* **Prompt**: Copy out all of the material. Every line must match the original.
Given material below:
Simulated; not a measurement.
{"formula": "Ca2PuTe3", "space_group": "Immm", "property": "magnetic ground state among collinear orders", "method": {"name": "r²SCAN+rVV10", "program": "dft", "known_error": "On compounds of Ce, Yb and the actinides in our tests, it told rightly whether a magnet has a net moment or is an antiferromagnet in 29 of 41, and gave moments to 30 of 43 that have no magnetic order."}, "notes": ["The moments are spins alone, and a site's is that within a sphere whose radius is about 0.4 of its atom's shortest bond.", "A label such as Te2 counts that element's sites, in the structure's order.", "The values with spin–orbit coupling rest on a further run, with no atom moved and the spins started along c. All the others leave it out. A small change in an actinide's spin doesn't show that the coupling matters little.", "A partly filled 5f shell has several states in r²SCAN, and a calculation can end in one that is up to 0.1 eV per atom above the lowest, with another gap and another ranking of the magnetic orders. In our tests, r²SCAN's volumes for metals with moments on plutonium ran from 6% too small to 10% too large.", "The moments on plutonium are the spins alone, without the orbital moment, which opposes the spin and is usually as large or larger. The real moments on plutonium, and their order, may be quite different, and in many such metals they vanish. With five 5f electrons plutonium's real moment is about 1 μB at most, and with six it is zero, so a larger spin here doesn't mean a larger real moment.", "DFT can miss strong correlation in the 5f bands of plutonium, so the real states at the Fermi level may be quite different.", "r²SCAN+rVV10 can give a metal moments that are too large, or that the real one lacks, and can choose the wrong order."], "caution": "Some of these results are doubtful; see the notes after them.", "structure": {"cell": {"a": 4.477, "b": 6.365, "c": 13.507}, "sites": [["Ca", "4i", 0, 0, 0.3337], ["Pu", "2a", 0, 0, 0], ["Te", "2d", 0.5, 0, 0.5], ["Te", "4j", 0.5, 0, 0.1686]], "relaxed_in": "r²SCAN+rVV10", "starting_structure": "a calculated one from the Alexandria database"}, "values": {"magnetic_order": "antiferromagnetic", "kind_of_order_is_decided_in_this_method": false, "net_moment_μB_per_formula_unit": 0.0, "site_moments_μB": {"Pu": [5.4, -5.4], "Te2": [0.03, -0.03]}, "with_spin_orbit": {"sizes_of_spin_moments_μB": {"Pu": 5.19}}, "without_it_on_the_same_k_points": {"sizes_of_spin_moments_μB": {"Pu": 5.4}}, "list_of_orders": [{"order": "the ground state's order (spins opposed in none of the Pu–Pu pairs at 4.48 Å, none at 6.37 Å and half at 7.79 Å)", "energy_meV_per_magnetic_atom": -3.3}, {"order": "spins opposed in none of the Pu–Pu pairs at 4.48 Å, none at 6.37 Å and all at 7.79 Å", "energy_meV_per_magnetic_atom": -0.5}, {"order": "parallel spins", "energy_meV_per_magnetic_atom": 0}, {"order": "spins opposed in none of the Pu–Pu pairs at 4.48 Å, all at 6.37 Å and half at 7.79 Å", "energy_meV_per_magnetic_atom": 2.1}]}, "ground_state": {"method": "r²SCAN+rVV10", "program": "dft", "energy_above_hull_meV_per_atom": 32}, "notes_on_the_results": {"notes": ["By their coarse meshes of k-points, the list's energies can be several meV off.", "The magnetic order is undecided, since the lowest states are too close to rank with confidence. One of them has a net moment of 6.0 μB per formula unit, and the values are for another. Spins are parallel out to 6.37 Å, and opposed in 1/3 of the Pu–Pu pairs at 7.79 Å and in none at 8.95 Å. The spins form (001) layers 6.8 Å apart, two up and two down. The pairs that Te bridges at over 140° are Pu–Te–Pu at 6.37 Å (180°), all parallel.", "This is the lowest state found from seven collinear starts. The list's distances and energies, per Pu, are from rougher runs with fewer k-points, on the structure relaxed from parallel spins. With the full k-points, and relaxed only where that promised a gain, this state lies 3.8 meV per Pu below parallel spins. Relaxing this order promised next to no gain, so its structure is the one to which the parallel start relaxed. The list leaves out further states, from +40 up.", "Spin–orbit coupling takes the ground state's density of states at the Fermi level from 0.30 to 0.54 per eV per atom. So large a change may come from a sharp peak, and is then unreliable."]}}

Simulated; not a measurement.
{"material": "ErAs on SiGe(110)", "family": "metallic compounds on silicon and germanium", "design": {"semiconductor": "SiGe", "face": "(110)", "contact": "ErAs"}, "name": "ErAs on SiGe(110)", "semiconductor": "SiGe", "semiconductor_face": "(110)", "contact": "ErAs", "contact_structure": "rock salt", "contact_space_group": "Fm-3m", "spin": "none, so any magnetic order is left out", "terminating_element": null, "segregated_element": null, "method": "Periodic cells of alternating semiconductor and contact, each with two interfaces and its own orientation of the contact, which takes the strain. The learned potential PET-MAD chose each cell's endings and arrangement. Our DFT code then relaxed all but the semiconductor's middle in r²SCAN (PAW, 480 eV). A barrier joins r²SCAN's Fermi level to the bulk's HSE06 band edges through the electrostatic potential in that middle, with spin–orbit coupling in the valence edge. It and the interface energy are means of the cell's two interfaces. The interface energy is against the bulk semiconductor and the strained contact, whose strain energy is the learned potential's, at the chemical potentials given, which are in the middle of any range that is left free, and against the pure element for any added atoms. That with no reservoir has each cell at the potentials that favour it least, of those that the two crystals allow. A relaxation has settled once its forces are under 0.12 eV/Å and the next step promises under 0.03 eV, or once they are under 0.35 eV/Å and two steps have gained under 0.03 eV.", "check_against_measurements": {"summary": "This method failed its comparison with measurements on such contacts. Against published barriers of 12 compound contacts on Si and Ge, half of them sputtered nitrides and most with one reading, it was 0.30 eV off (root mean square). The difference between two contacts was 0.36 eV off, which is worse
End of Given material.
* **Result for this task**:
Simulated; not a measurement.
{"formula": "Ca2PuTe3", "space_group": "Immm", "property": "magnetic ground state among collinear orders", "method": {"name": "r²SCAN+rVV10", "program": "dft", "known_error": "On compounds of Ce, Yb and the actinides in our tests, it told rightly whether a magnet has a net moment or is an antiferromagnet in 29 of 41, and gave moments to 30 of 43 that have no magnetic order."}, "notes": ["The moments are spins alone, and a site's is that within a sphere whose radius is about 0.4 of its atom's shortest bond.", "A label such as Te2 counts that element's sites, in the structure's order.", "The values with spin–orbit coupling rest on a further run, with no atom moved and the spins started along c. All the others leave it out. A small change in an actinide's spin doesn't show that the coupling matters little.", "A partly filled 5f shell has several states in r²SCAN, and a calculation can end in one that is up to 0.1 eV per atom above the lowest, with another gap and another ranking of the magnetic orders. In our tests, r²SCAN's volumes for metals with moments on plutonium ran from 6% too small to 10% too large.", "The moments on plutonium are the spins alone, without the orbital moment, which opposes the spin and is usually as large or larger. The real moments on plutonium, and their order, may be quite different, and in many such metals they vanish. With five 5f electrons plutonium's real moment is about 1 μB at most, and with six it is zero, so a larger spin here doesn't mean a larger real moment.", "DFT can miss strong correlation in the 5f bands of plutonium, so the real states at the Fermi level may be quite different.", "r²SCAN+rVV10 can give a metal moments that are too large, or that the real one lacks, and can choose the wrong order."], "caution": "Some of these results are doubtful; see the notes after them.", "structure": {"cell": {"a": 4.477, "b": 6.365, "c": 13.507}, "sites": [["Ca", "4i", 0, 0, 0.3337], ["Pu", "2a", 0, 0, 0], ["Te", "2d", 0.5, 0, 0.5], ["Te", "4j", 0.5, 0, 0.1686]], "relaxed_in": "r²SCAN+rVV10", "starting_structure": "a calculated one from the Alexandria database"}, "values": {"magnetic_order": "antiferromagnetic", "kind_of_order_is_decided_in_this_method": false, "net_moment_μB_per_formula_unit": 0.0, "site_moments_μB": {"Pu": [5.4, -5.4], "Te2": [0.03, -0.03]}, "with_spin_orbit": {"sizes_of_spin_moments_μB": {"Pu": 5.19}}, "without_it_on_the_same_k_points": {"sizes_of_spin_moments_μB": {"Pu": 5.4}}, "list_of_orders": [{"order": "the ground state's order (spins opposed in none of the Pu–Pu pairs at 4.48 Å, none at 6.37 Å and half at 7.79 Å)", "energy_meV_per_magnetic_atom": -3.3}, {"order": "spins opposed in none of the Pu–Pu pairs at 4.48 Å, none at 6.37 Å and all at 7.79 Å", "energy_meV_per_magnetic_atom": -0.5}, {"order": "parallel spins", "energy_meV_per_magnetic_atom": 0}, {"order": "spins opposed in none of the Pu–Pu pairs at 4.48 Å, all at 6.37 Å and half at 7.79 Å", "energy_meV_per_magnetic_atom": 2.1}]}, "ground_state": {"method": "r²SCAN+rVV10", "program": "dft", "energy_above_hull_meV_per_atom": 32}, "notes_on_the_results": {"notes": ["By their coarse meshes of k-points, the list's energies can be several meV off.", "The magnetic order is undecided, since the lowest states are too close to rank with confidence. One of them has a net moment of 6.0 μB per formula unit, and the values are for another. Spins are parallel out to 6.37 Å, and opposed in 1/3 of the Pu–Pu pairs at 7.79 Å and in none at 8.95 Å. The spins form (001) layers 6.8 Å apart, two up and two down. The pairs that Te bridges at over 140° are Pu–Te–Pu at 6.37 Å (180°), all parallel.", "This is the lowest state found from seven collinear starts. The list's distances and energies, per Pu, are from rougher runs with fewer k-points, on the structure relaxed from parallel spins. With the full k-points, and relaxed only where that promised a gain, this state lies 3.8 meV per Pu below parallel spins. Relaxing this order promised next to no gain, so its structure is the one to which the parallel start relaxed. The list leaves out further states, from +40 up.", "Spin–orbit coupling takes the ground state's density of states at the Fermi level from 0.30 to 0.54 per eV per atom. So large a change may come from a sharp peak, and is then unreliable."]}}

Simulated; not a measurement.
{"material": "ErAs on SiGe(110)", "family": "metallic compounds on silicon and germanium", "design": {"semiconductor": "SiGe", "face": "(110)", "contact": "ErAs"}, "name": "ErAs on SiGe(110)", "semiconductor": "SiGe", "semiconductor_face": "(110)", "contact": "ErAs", "contact_structure": "rock salt", "contact_space_group": "Fm-3m", "spin": "none, so any magnetic order is left out", "terminating_element": null, "segregated_element": null, "method": "Periodic cells of alternating semiconductor and contact, each with two interfaces and its own orientation of the contact, which takes the strain. The learned potential PET-MAD chose each cell's endings and arrangement. Our DFT code then relaxed all but the semiconductor's middle in r²SCAN (PAW, 480 eV). A barrier joins r²SCAN's Fermi level to the bulk's HSE06 band edges through the electrostatic potential in that middle, with spin–orbit coupling in the valence edge. It and the interface energy are means of the cell's two interfaces. The interface energy is against the bulk semiconductor and the strained contact, whose strain energy is the learned potential's, at the chemical potentials given, which are in the middle of any range that is left free, and against the pure element for any added atoms. That with no reservoir has each cell at the potentials that favour it least, of those that the two crystals allow. A relaxation has settled once its forces are under 0.12 eV/Å and the next step promises under 0.03 eV, or once they are under 0.35 eV/Å and two steps have gained under 0.03 eV.", "check_against_measurements": {"summary": "This method failed its comparison with measurements on such contacts. Against published barriers of 12 compound contacts on Si and Ge, half of them sputtered nitrides and most with one reading, it was 0.30 eV off (root mean square). The difference between two contacts was 0.36 eV off, which is worse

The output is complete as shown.